Rumours that the chain plans to sell its self-branded screens have fuelled hopes that the arts cinema is safe.
Cineworld purchased the Cambridge Arts Picturehouse in 2012, following assurances that the popular arts cinema would be able to retain its unique flavour and independence. But last year, the Office of Fair Trading referred the buyout to the Competition Commission, who concluded that Cineworld’s ownership of two cinemas in the region could push up prices and disadvantage customers.
Over 15,000 people signed a petition to save Cineworld-owned Picturehouses in Cambridge, Bury St. Edmunds and Aberdeen from enforced sales as a result of the decision made by the Competition Commission. Despite the strong public opposition, both the Aberdeen and Bury cinemas have now been sold.

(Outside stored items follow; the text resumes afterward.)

Surrogate-model predictions

We ran ML-r2SCAN on Zr migration by the vacancy mechanism in ZnO in P63mc (wurtzite, on Zn's site, paired with a vacancy of Zn, charge -2) and found that its rate-limiting migration barrier is 1.39 eV.
We ran ML-predicted HSE06 on interstitial vanadium diffusion in tungsten(IV) selenide in P6_3/mmc (bulk 2H, doubly positive) and found that its migration barrier is 1.52 eV.
When Cr interstitial with charge +2 in ZrO2 (monoclinic) is calculated with estimated r2SCAN, the kinetic barrier to long-range diffusion is 2.65 eV.
When Pd_int^+1 in ZnTe in F-43m (zinc-blende) is calculated with ML-predicted r2SCAN, the migration barrier is 0.26 eV.
We ran estimated r2SCAN on interstitial N [-1] in Sc2O3 (bixbyite) and found that its hopping barrier for long-range diffusion is 1.55 eV.
We ran ML-estimated HSE06 on Re_int in the +2 charge state in Al2O3 in C2/m (θ-phase) and found that its migration barrier is 1.29 eV.
When the -2 state of C on interstitial sites in zinc-blende GaAs is calculated with ML-predicted r2SCAN, the diffusion barrier is 1.21 eV.
When the Ru interstitial in charge state +2 in HfO2 in Pca21 (polar orthorhombic) is calculated with ML-r2SCAN, the migration enthalpy is 3.21 eV.
We ran ML-r2SCAN on interstitial Fe diffusion in SnO in P4/nmm (tetragonal, charge +1) and found that its migration barrier is 0.49 eV.
We ran estimated HSE06 on migration of interstitial Na in YOF in R-3m (rhombohedral, charge +1) and found that its long-range migration barrier is 1.91 eV.
When Si migration by the vacancy mechanism in AlN in P63mc (wurtzite, on N's site, paired with a vacancy of N, charge 0) is calculated with ML-predicted HSE06, the rate-limiting migration barrier is 5.07 eV.
We ran ML-r2SCAN on Sb in interstitial configuration in charge state +1 in GeO2 (rutile) and found that its kinetic barrier to long-range diffusion is 0.87 eV.
When Ti in interstitial configuration in the +4 charge state in wurtzite GaN is calculated with ML-r2SCAN, the hopping barrier for long-range diffusion is 1.73 eV.
When Zn(i) in charge state +3 in SrTiO3 (tetragonal) is calculated with surrogate r2SCAN, the energy barrier for diffusion (excluding formation) is 1.53 eV.
We ran ML-predicted r2SCAN on Ba on Si moving with a neighbouring V_Si with charge +2 in SiC in F-43m (3C) and found that its migration energy is 5.79 eV.
We ran estimated r2SCAN on Ti migration by the interstitial mechanism in SnO2 in P42/mnm (rutile, charge +1) and found that its activation energy for migration is 1.01 eV.
When interstitial Zr diffusion in SiO2 in P3221 (α-quartz, charge +4) is calculated with ML-r2SCAN, the diffusion barrier is 0.95 eV.
When Ge interstitial [+1] in β-Si3N4 is calculated with estimated HSE06, the migration barrier is 0.13 eV.
We ran ML-estimated HSE06 on interstitial N in charge state +3 in LaAlO3 (rhombohedral) and found that its diffusion barrier is 1.57 eV.
We ran surrogate r2SCAN on the C interstitial carrying total charge -2 in Cu2O in Pn-3m (cuprite) and found that its migration energy is 0.93 eV.
We ran estimated r2SCAN on Cl on N moving with a neighbouring V_N with charge +1 in BN (hexagonal) and found that its hopping barrier for long-range diffusion is 5.64 eV.
We ran ML-HSE06 on interstitially diffusing As, q = -1 in BeO in P63mc (wurtzite) and found that its migration barrier is 1.4 eV.
When mobile interstitial Pt, q = 0 in zinc-blende GaSb is calculated with estimated r2SCAN, the migration enthalpy is 0.48 eV.
When Ta migration by the vacancy mechanism in In2O3 in Ia-3 (bixbyite, on In's site, paired with a vacancy of In, charge -2) is calculated with ML-estimated r2SCAN, the kinetic barrier to long-range diffusion is 2.88 eV.
We ran ML-HSE06 on interstitially diffusing W with charge +6 in zinc-blende GaP and found that its migration barrier is 2.58 eV.
We ran ML-predicted r2SCAN on substitutional As on the Co sublattice diffusing with a Co vacancy in hcp Co and found that its hopping barrier for long-range diffusion is 0.79 eV.
When the -2 state of mobile interstitial S in ZrSiO4 (zircon-type) is calculated with estimated HSE06, the energy barrier for diffusion (excluding formation) is 0.45 eV.
We ran surrogate r2SCAN on Br_i in the +3 charge state in La2O3 (hexagonal) and found that its migration barrier is 1.51 eV.
We ran ML-predicted r2SCAN on S substituting O and migrating via a O vacancy [+2] in LiTaO3 (rhombohedral) and found that its activation energy for migration is 2.04 eV.
We ran ML-r2SCAN on diffusing P interstitials carrying total charge +3 in zinc-blende AlAs and found that its activation energy for migration is 1.33 eV.
We ran ML-predicted r2SCAN on interstitially diffusing Ru in charge state +3 in HfSiO4 (zircon-type) and found that its diffusion barrier is 1.37 eV.
We ran estimated HSE06 on Zn_C + V_C complex in charge state -2 in C in Fd-3m (diamond-cubic) and found that its migration barrier is 8.01 eV.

In Cambridge, where no decision has yet been announced, it now appears that a sale of Cineworld’s leisure centre cinema is being considered in order to protect the Picturehouse. The popular arts cinema, located in the city centre, not only offers a lively restaurant-bar and a broader range of films than the multiplex, but also runs educational and professional development courses, and special screenings for over-60s customers, parents with babies and viewers with hearing impairments and autism. These successful innovations, which are not provided by another cinemas in the region, are thought to have influenced Cineworld’s thinking.
Speculation has been fuelled by comments made by Tony Jones, founder of the Picturehouse chain and director of Cambridge Film Festival, who led the purchase of the Abbeygate cinema in Bury St Edmunds. Jones told Cambridge News that he had been interested in taking on the cinema, but a better solution had been found.
“I’m confident that cinema-going in Suffolk and Cambridge will be well represented by Abbeygate cinema and a Picturehouse.” Jones said. “I’m confident it will be resolved in the right way.”